Date: September 9, 2019 Author: Sylvia Tran
The work in this repository was designed for the LA R Users Group. This repository is intended for a high level overview of python for R users, data cleaning, preprocessing, modeling.
Scope
- The code provided uses Python 3.7.0
- Environment setup is not addressed as part of the scope of this repository
- The work was done on a MacOS, therefore nuances pertaining to Windows OS are not addressed
- The use of RandomForest is demonstrative, and neither intended to optimize hyperparameters nor minimize loss
- Forthcoming: R <-> Python Cheatsheet to be added to this repository in the coming weeks in the
./slides-etc/
directory
- assets (pictures and .mov files for screen capture)
- notebooks (jupyter notebook (that can be converted to a slide deck))
- slides (holds slide deck as .html)
- src (.py file as an example)
A. Interactive Python Can be accessed through RStudio using the Terminal by
- starting from the working directory of choice
$ ipython
B. Jupyter ipynb (interactive Python notebook)

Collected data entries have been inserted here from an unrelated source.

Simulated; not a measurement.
{"formula": "Ce4NS3Cl3", "space_group": "Cmc2_1", "property": "band gap", "method": {"name": "HSE06, without phonons or spin–orbit coupling", "program": "dft", "known_error": "In our tests HSE06 gave no result for about one crystal in 500."}, "notes": ["The remaining notes are on the crystal's structure and ground state.", "r²SCAN leaves the 4f electron of trivalent Ce at the Fermi level, which can make an insulator a metal. A partly filled 4f shell has several states in r²SCAN, and a calculation can end in one that is up to 0.1 eV per atom above the lowest.", "r²SCAN can choose the wrong magnetic order, or give one to a crystal that really has none."], "caution": "The crystal's structure or ground state is in some doubt; see the notes after the results.", "structure": {"cell": {"a": 9.366, "b": 16.211, "c": 6.947}, "sites": [["Ce", "4a", 0, 0.1597, 0], ["Ce", "4a", 0, 0.2983, 0.4571], ["Ce", "8b", 0.1993, 0.1021, 0.4578], ["N", "4a", 0, 0.1668, 0.3437], ["S", "4a", 0, 0.0285, 0.7285], ["S", "8b", 0.2004, 0.2333, 0.7422], ["Cl", "4a", 0, 0.3721, 0.0707], ["Cl", "8b", 0.1966, 0.4344, 0.5655]], "relaxed_in": "r²SCAN", "starting_structure": "a calculated one from the Materials Project"}, "values": {"band_gap_eV": null}, "ground_state": {"method": "r²SCAN", "program": "dft", "energy_above_hull_meV_per_atom": 0, "band_gap_eV": 0.81, "magnetic_order": "ferrimagnetic"}, "notes_on_the_results": {"notes": ["HSE06 gave no result. The electrons did not reach self-consistency.", "The remaining notes are on the crystal's structure and ground state.", "The crystal's relaxation began in space group P6_3mc with 22 atoms in the primitive cell, and didn't keep that symmetry.", "Beside the open 4f shell of trivalent Ce, the gap in r²SCAN usually opens at the 4f levels, and one of this size was typically a third of HSE06's in our tests."]}, "run_times": {"this_property": ["HSE06 single point with band energies, with its SCF unconverged, 2 runs (22 atoms, 3×3×3 k-mesh, bands at 9 k-points, spin-polarised): 2.5 to 4.6 min each on 32 vCPUs (AMD EPYC).", "PBEsol+U single point, with its SCF unconverged, 2 runs (22 atoms, 8 k-points, spin-polarised): 14 to 19 min each on 4 vCPUs (AMD EPYC).", "PBEsol+U single point, with its SCF unconverged (22 atoms, 8 k-points, spin-polarised): 15 min on 16 vCPUs (AMD EPYC).", "HSE06 single point, with its SCF unconverged, 2 runs (22 atoms, 3×3×3 k-mesh, spin-polarised): 4.3 to 4.5 min each on 32 vCPUs (AMD EPYC).", "Together these used 15 vCPU-hours."]}}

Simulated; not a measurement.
{"formula": "Cs2Pb2Te2Se", "space_group": "C2/m", "property": "effective masses", "method": {"name": "r²SCAN+rVV10 without spin–orbit coupling or phonons, as the bare bands' conductivity masses, averaged over each edge's carriers at 300 K", "program": "The DFT code and BoltzTraP2 26.3.1", "known_error": "Without spin–orbit coupling, masses in compounds of Tl, Pb, Bi, Po or At can be far off, and in our tests on two lead chalcogenides were about four times the measured ones or more."}, "notes": ["A carrier's mass is the harmonic mean over directions.", "The distance to the next band is the least at one k-point, among the states within 0.1 eV of the edge.", "Spin–orbit coupling on its heavy atoms can change the masses markedly.", "Coordinates of k are in the reciprocal axes of the conventional cell.", "The remaining notes are on the crystal's structure and ground state.", "Without spin–orbit coupling, the gap in r²SCAN+rVV10 of a compound of Pb, Bi or Po can be far wider than the real one, as it is in PbTe and Bi₂Te₃.", "With spin–orbit coupling a gap in r²SCAN+rVV10 is usually too narrow, so it needn't be nearer the real one than the gap without."], "values": {"electron_mass_mₑ": 0.69, "electron_masses_by_direction_mₑ": {"along a": 0.41, "normal to the ab plane": 0.79, "along b": 1.6}, "electron_density_of_states_mass_mₑ": 1.4, "effective_density_of_conduction_states_at_300_K_per_cm3": 4e+19, "conduction_bottom_at": "near k = (0.56, 0, −0.64)", "distance_to_the_next_conduction_band_eV": 0.7, "hole_mass_mₑ": 0.68, "hole_masses_by_direction_mₑ": {"along b": 0.34, "at 8° from a": 0.97, "at 8° from the normal to the ab plane": 2.2}, "hole_density_of_states_mass_mₑ": 1.4, "effective_density_of_valence_states_at_300_K_per_cm3": 4.2e+19, "valence_top_at": "near k = (0, 0.58, 0)", "distance_to_the_next_valence_band_eV": 0.94}, "structure": {"cell": {"a": 15.085, "b": 5.712, "c": 8.272, "beta": 121.92}, "sites": [["Cs", "4i", 0.45, 0, 0.6924], ["Pb", "4i", 0.2084, 0, 0.1061], ["Te", "4i", 0.1863, 0, 0.7163], ["Se", "2a", 0, 0, 0]], "relaxed_in": "r²SCAN+rVV10", "starting_structure": "a calculated one from the Alexandria database"}, "ground_state": {"method": "r²SCAN+rVV10", "program": "dft", "energy_above_hull_meV_per_atom": 55, "magnetic_order": "none"}, "run_times": {"this_property": ["r²SCAN+rVV10 single point with band energies, 6 runs (7 atoms, 72 k-points): from 6 s (bands at 64 k-points) to 16 s (bands at 320 k-points) on 16 vCPUs (Intel Xeon), summing to 67 s.", "r²SCAN+rVV10 single point with band energies (7 atoms, 72 k-points, bands at 1 k-point): 6 s on 4 vCPUs (AMD EPYC).", "BoltzTraP2, band interpolation and Boltzmann transport (7 atoms, 2 bands, 617 irreducible k-points): 34 s on 4 vCPUs (AMD EPYC).", "Together these used 21 vCPU-minutes."]}}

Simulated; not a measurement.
{"formula": "W2N3", "space_group": "Cm", "property": "band gap", "method": {"name": "HSE06, without phonons or spin–orbit coupling, but for the values that name the coupling", "program": "dft", "known_error": "In our tests HSE06 closed several narrow gaps, of up to 0.3 eV, and an optical one of 0.75 eV. A zero can also be false where the real crystal has a lower symmetry."}, "notes": ["The calculation keeps the crystal's symmetry, so it could miss a gap that needs orbitals or charges to order, or atoms to pair."], "caution": "The crystal's structure or ground state is in some doubt; see the notes after the results.", "structure": {"cell": {"a": 4.991, "b": 8.591, "c": 5.342, "beta": 108.34}, "sites": [["W", "2a", 0, 0, 0], ["W", "2a", 0.1854, 0, 0.5372], ["W", "4b", 0.015, 0.3315, 0.0245], ["N", "2a", 0.5833, 0, 0.7657], ["N", "2a", 0.7736, 0, 0.268], ["N", "4b", 0.0989, 0.1665, 0.763], ["N", "4b", 0.2547, 0.1581, 0.2658]], "relaxed_in": "r²SCAN", "starting_structure": "a calculated one from the Materials Project"}, "values": {"band_gap_eV": 0.0, "band_gap_with_spin_orbit_eV": 0.0}, "ground_state": {"method": "r²SCAN", "program": "dft", "energy_above_hull_meV_per_atom": 0, "band_gap_eV": 0.0, "band_gap_with_spin_orbit_eV": 0.0, "magnetic_order": "none"}, "notes_on_the_results": {"notes": ["The valence and conduction bands overlap, by at least 0.34 eV.", "When HSE06 is made self-consistent with spin–orbit coupling, any gap is still under 0.05 eV.", "The remaining notes are on the crystal's structure and ground state.", "The ground state's bands, in r²SCAN, touch or overlap only slightly, and that functional can close a real gap."]}, "run_times": {"this_property": ["HSE06 single point with band energies (10 atoms, 180 k-points, bands at 6 k-points): 90 s on 16 vCPUs (AMD EPYC).", "HSE06 single point (10 atoms, 180 k-points): 45 s on 16 vCPUs (AMD EPYC).", "HSE06+SOC single point with band energies (10 atoms, 180 k-points, bands at 1 k-point): 9.3 min on 16 vCPUs (AMD EPYC).", "Together these used 3.1 vCPU-hours."]}}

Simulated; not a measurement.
{"formula": "Hf4C2Te", "space_group": "R-3m", "property": "plasma frequency and Fermi velocity", "method": {"name": "r²SCAN", "program": "The DFT code and BoltzTraP2 26.3.1", "known_error": "In our tests on 28 metals, its plasma frequencies missed the measured ones by 13% in the median and were mostly too high, most of all in the magnets Fe and FeSn, at 1.7 and 2.6 times the measured."}, "notes": ["BoltzTraP2 interpolated the bands from 198 irreducible k-points. The sums over the Fermi surface are at 300 K, without spin–orbit coupling. The plasma frequency is Drude's, unscreened. All electrons are taken to have one mean free path λ, which isn't calculated. Correlations that make electrons heavier are left out."], "values": {"plasma_frequency_eV": 3.11, "rms_fermi_velocity_1e5_m_per_s": 3.62, "resistivity_times_mean_free_path_1e-16_ohm_m2": 20.5, "lowest_plasma_frequency_eV": 1.98, "highest_plasma_frequency_eV": 3.54, "resistivity_times_mean_free_path_along_best_axis_1e-16_ohm_m2": 17.1, "resistivity_times_mean_free_path_along_worst_axis_1e-16_ohm_m2": 33.9}, "structure": {"cell": {"a": 3.417, "c": 35.68}, "sites": [["Hf", "6c", 0, 0, 0.1291], ["Hf", "6c", 0, 0, 0.2713], ["C", "6c", 0, 0, 0.4264], ["Te", "3a", 0, 0, 0]], "relaxed_in": "r²SCAN", "starting_structure": "a guess, made by putting other elements into a known structure and scaling its cell"}, "ground_state": {"method": "r²SCAN", "program": "dft", "energy_above_hull_meV_per_atom": 112, "magnetic_order": "none"}, "notes_on_the_results": {"notes": ["The plasma frequency is 3.54 eV in the ab plane and 1.98 along c, with a root mean square of 3.11. On their own k-mesh, these sums have 0.49 states per eV and atom at the Fermi level.", "The resistivity times λ is 17.1 × 10⁻¹⁶ Ω m² in the ab plane and 33.9 along c, with a harmonic mean of 20.5."]}, "run_times": {"this_property": ["r²SCAN single point with band energies, 2 runs (7 atoms, 432 k-points): 16 s (bands at 72 k-points) and 24 s (bands at 198 k-points) on 4 vCPUs (AMD EPYC).", "r²SCAN single point with band energies (7 atoms, 432 k-points, bands at 320 k-points): 13 s on 16 vCPUs (AMD EPYC).", "BoltzTraP2, band interpolation and Boltzmann transport, 2 runs (7 atoms, 6 bands): 6 s (72 irreducible k-points) and 6 s (198 irreducible k-points) on 4 vCPUs (AMD EPYC).", "Together these used 6.9 vCPU-minutes."]}}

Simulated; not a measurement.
{"formula": "Fe2Al3", "space_group": "I4/mmm", "property": "surface energy and work function", "of": {"face": "(1 0 1)", "termination": "half a plane of Al, with Al at 0.55 Å and Fe at 1.15 Å beneath it as cut"}, "method": {"name": "r²SCAN on a slab", "program": "dft", "known_error": "In our r²SCAN tests on four faces of Fe and Ni, work functions were 0.25 to 1.0 eV too low, and Fe's mean surface energy matched measurement; other magnets' are untested."}, "notes": ["The slab was started in the crystal's magnetic order, and no other was tried at the face.", "The surface stress is rough: in our test on one face of a metal, it went from 0.8 to 1.9 N/m with the mesh and the thickness.", "The moments are sizes, for each element's outermost atoms, however deep those lie. Each is within a sphere whose radius is about 0.4 of its atom's shortest bond, so a change in that bond at the face changes the value by that alone.", "The cut leaves half of one plane on each side, and a face that ends in a whole plane can have very different values.", "The cut breaks 37.3 Fe–Al (2.43 to 2.54 Å) and 28.0 Al–Al (2.69 to 2.96 Å) bonds per nm², for the two new faces together.", "The slab is bare and stoichiometric. A learned potential (PET-OMat) chose its cut and starting positions, from which r²SCAN relaxed it. A reconstruction may have been missed, and no other thickness was tried.", "The remaining notes are on the crystal's structure and ground state.", "r²SCAN puts the magnetic metals Cr, Fe and Co too low in energy beside many of their compounds, so one that has been made can seem unstable, most of all where that element is among its competing phases.", "r²SCAN can give a metal moments that are too large, or that the real one lacks, and can choose the wrong order."], "values": {"surface_energy_J_per_m2": 2.13, "work_function_eV": 4.1, "tensile_surface_stress_averaged_over_directions_N_per_m": 1.8, "outer_atoms_move_out_from_slab_middle_A": {"Al": -0.16}, "moment_within_spheres_of_topmost_atoms_μB": {"Fe": {"least": 2.19, "greatest": 2.91}}, "their_moment_within_spheres_in_the_crystal_μB": {"Fe": 1.23}}, "structure": {"cell": {"a": 2.956, "c": 14.215}, "sites": [["Fe", "4e", 0, 0, 0.3987], ["Al", "2a", 0, 0, 0], ["Al", "4e", 0, 0, 0.1894]], "relaxed_in": "r²SCAN", "starting_structure": "a calculated one from the Alexandria database", "slab": {"atoms": 80, "thickness_A": 11.6, "surface_cell": {"a": 5.91, "b": 14.82, "gamma": 78.5}}}, "ground_state": {"method": "r²SCAN", "program": "dft", "energy_above_hull_meV_per_atom": 56, "magnetic_order": "antiferromagnetic"}, "notes_on_the_results": {"notes": ["Another cut of this face gives 2.11 J/m², as the mean of its two sides.", "Another cut of this face gives 2.05 J/m², as the mean of its two sides."]}, "run_times": {"this_property": ["The learned potential PET-OMat, first guess at the structure, which DFT may not use (10 atoms): 8 s on 4 vCPUs (AMD EPYC).", "The learned potential PET-OMat, screening and relaxations of candidate slabs, 3 runs (at most 96 atoms): from 32 s (1 face) to 1.9 min (14 faces) on 16 vCPUs, summing to 3.5 min.", "r²SCAN relaxation in a fixed cell, 6 runs (spin-polarised, cell with vacuum): from 30 s (20 atoms, 81 k-points, 4 steps) to 8.2 min (50 atoms, 35 k-points, 7 steps) on 16 vCPUs (Intel Xeon), summing to 24 min.", "r²SCAN single point, 10 runs (spin-polarised): from 28 s (20 atoms, 169 k-points, cell with vacuum) to 11 min (40 atoms, 80 k-points, cell with vacuum) on 16 vCPUs (Intel Xeon), summing to 42 min.", "Together these used 18 vCPU-hours.", "These runs were for 6 cuts of its faces together."]}}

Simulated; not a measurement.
{"formula": "Ti2O(PO4)2", "space_group": "C2/m", "property": "elastic stiffness", "method": {"name": "r²SCAN, from the stresses under strains of about 1% with the atoms relaxed, at 0 K", "program": "dft", "known_error": "In our tests of r²SCAN on semiconductors and insulators without moments, the bulk modulus was typically 6% from the measured one (167 crystals), and the shear modulus 4%, mostly too high (57)."}, "notes": ["The constants are the independent ones, in Voigt's notation, with x along a and y in the plane of a and b.", "The first three moduli are a polycrystal's, as Hill's means of Reuss's and Voigt's bounds, and they give the sound speeds and the Debye temperature. The hydrostatic bulk modulus is a single crystal's, in the limit of zero pressure. The minimum conductivity is Cahill's estimate of what vibrations alone would carry in the same solid fully disordered, at high temperature, and isn't the crystal's.", "An elastically stable crystal can still have unstable vibrations.", "The remaining notes are on the crystal's structure and ground state.", "In a wide-gap oxide of Ti, V, Nb, Ta, Mo or W, the gap in r²SCAN is typically 0 to 15% below the measured edge of absorption, by our tests."], "caution": "Some of these results are doubtful; see the notes after them.", "structure": {"cell": {"a": 13.133, "b": 6.316, "c": 9.647, "beta": 131.81}, "sites": [["Ti", "4i", 0.0533, 0, 0.4053], ["Ti", "4i", 0.3163, 0, 0.8604], ["P", "4i", 0.1685, 0, 0.0391], ["P", "4i", 0.4074, 0, 0.6577], ["O", "4i", 0.0249, 0, 0.8448], ["O", "4i", 0.1143, 0, 0.659], ["O", "4i", 0.2616, 0, 0.5887], ["O", "4i", 0.2765, 0, 0.0219], ["O", "4i", 0.4851, 0, 0.8687], ["O", "8j", 0.0665, 0.3049, 0.4051], ["O", "8j", 0.1841, 0.1972, 0.1444]], "relaxed_in": "r²SCAN", "starting_structure": "a guess, made by putting other elements into another crystal's structure, and relaxing or resizing it with learned potentials"}, "values": {"bulk_modulus_GPa": 104, "shear_modulus_GPa": 63.9, "young_modulus_GPa": 159, "poisson_ratio": 0.25, "elastically_stable": true, "elastic_constants_GPa": {"C11": 180, "C12": 89.9, "C13": 21.3, "C22": 408, "C23": 68.1, "C33": 146, "C44": 43.3, "C55": 62.4, "C66": 54.8, "C15": 9.5, "C25": -7.2, "C35": 21.2, "C46": -1.4}, "density_g_per_cm3": 3.36, "hydrostatic_bulk_modulus_GPa": 86.9, "bulk_modulus_bounds_GPa": [86.9, 121], "shear_modulus_bounds_GPa": [58.6, 69.1], "universal_anisotropy_index": 1.3, "bulk_over_shear_modulus": 1.63, "young_moduli_along_x_y_z_GPa": [158, 334, 127], "linear_compressibilities_along_x_y_z_per_TPa": [4.82, 0.27, 6.42], "longitudinal_sound_speed_km_per_s": 7.51, "transverse_sound_speed_km_per_s": 4.36, "mean_sound_speed_km_per_s": 4.84, "debye_temperature_K": 639, "minimum_lattice_thermal_conductivity_W_per_m_K": 1.8}, "ground_state": {"method": "r²SCAN", "program": "dft", "energy_above_hull_meV_per_atom": 0, "magnetic_order": "none"}, "notes_on_the_results": {"notes": ["The crystal is so anisotropic that its polycrystal's bulk modulus, and what follows from that, is only a rough guide."]}, "run_times": {"this_property": ["r²SCAN relaxation in a fixed cell for the elastic constants, 9 runs (26 atoms, 60 k-points): from 11 s (3 steps) to 57 s (6 steps) on 16 vCPUs, summing to 4.8 min."]}}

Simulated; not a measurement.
{"formula": "PbHgPuBr6", "space_group": "P312", "property": "band gap", "method": {"name": "HSE06, without phonons or spin–orbit coupling", "program": "dft", "known_error": "We have no test on such magnets, and in our tests on four magnetic dioxides of actinides HSE06 missed the measured gap by 0.3 eV on average."}, "notes": ["Whether the gap is direct is judged in the zone of the magnetic cell, which is twice as large as the crystal's primitive cell and folds its bands.", "Spin–orbit coupling, which is left out, may narrow or close this gap.", "In our tests on 186 insulators with lead, it took 0.3 eV off the gap in the median, and up to 1.4.", "HSE06 with spin–orbit coupling isn't set up here for magnets.", "The remaining notes are on the crystal's structure and ground state.", "A partly filled 5f shell has several states in r²SCAN, and a calculation can end in one that is up to 0.1 eV per atom above the lowest, with another gap and another ranking of the magnetic orders.", "r²SCAN puts the filled 5f levels of plutonium too high and the empty ones too low, so the real gap may be much wider than r²SCAN's, as it was by 1.5 to 2 eV in our tests of three dioxides.", "The ground state's two gaps alone don't show whether spin–orbit coupling has inverted the bands.", "r²SCAN+rVV10 can choose the wrong magnetic order, or give one to a crystal that really has none."], "caution": "The crystal's structure or ground state is in some doubt; see the notes after the results.", "structure": {"cell": {"a": 7.489, "c": 6.529}, "sites": [["Pb", "1a", 0, 0, 0], ["Hg", "1d", "1/3", "2/3", 0.5], ["Pu", "1e", "2/3", "1/3", 0], ["Br", "6l", 0.348, 0.0246, 0.7471]], "relaxed_in": "r²SCAN+rVV10", "starting_structure": "a calculated one from the Alexandria database"}, "values": {"band_gap_eV": 0.75, "gap_type": "indirect", "least_direct_gap_eV": 1.0, "band_gap_with_spin_orbit_eV": null}, "ground_state": {"method": "r²SCAN+rVV10", "program": "dft", "energy_above_hull_meV_per_atom": 144, "band_gap_eV": 0.24, "band_gap_with_spin_orbit_eV": 0.07, "magnetic_order": "antiferromagnetic", "kind_of_order_is_decided_in_this_method": false}, "notes_on_the_results": {"notes": ["The remaining notes are on the crystal's structure and ground state.", "The crystal's relaxation moved far from the starting structure.", "The ground state's moments on plutonium are the spins alone, without the orbital moments that spin–orbit coupling brings. The real moments on plutonium, and their order, may be quite different, or they may vanish.", "The magnetic order is undecided, since the states that were compared may fill their orbitals differently.", "In its magnetic order, a distortion strains the crystal by up to 0.8% and shifts atoms by up to 0.05 Å, which is averaged out in the structure that is given."]}, "run_times": {"this_property": ["HSE06 single point with band energies, 3 runs (18 atoms, 12 k-points, spin-polarised): from 8.3 min (bands at 7 k-points) to 14 min (bands at 5 k-points) on 32 vCPUs (AMD EPYC), summing to 33 min.", "PBEsol+U single point, 3 runs (18 atoms, 4 k-points, spin-polarised): 8 to 35 s each on 4 vCPUs (AMD EPYC), summing to 58 s.", "PBEsol+U search for the lowest filling of the orbitals (18 atoms, 4 k-points, spin-polarised, light settings): 59 s on 4 vCPUs (AMD EPYC).", "HSE06 single point with band energies, with its SCF unconverged (18 atoms, 12 k-points, bands at 7 k-points, spin-polarised): 58 s on 32 vCPUs (AMD EPYC).", "Together these used 18 vCPU-hours."]}}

- after downloading the repo, make a copy of the .ipynb file in the /notebooks folder
- take apart the code line by line, or go to town on trying different things on the play dataset
- Importing Packages
- Loading Toy Datasets (sklearn) & using pandas
- Cursory Inspection (pandas & numpy)
- Light Cleaning (base python, pandas)
- Train-test-split (sklearn)
- Feature Scaling (sklearn)
- Model (sklearn)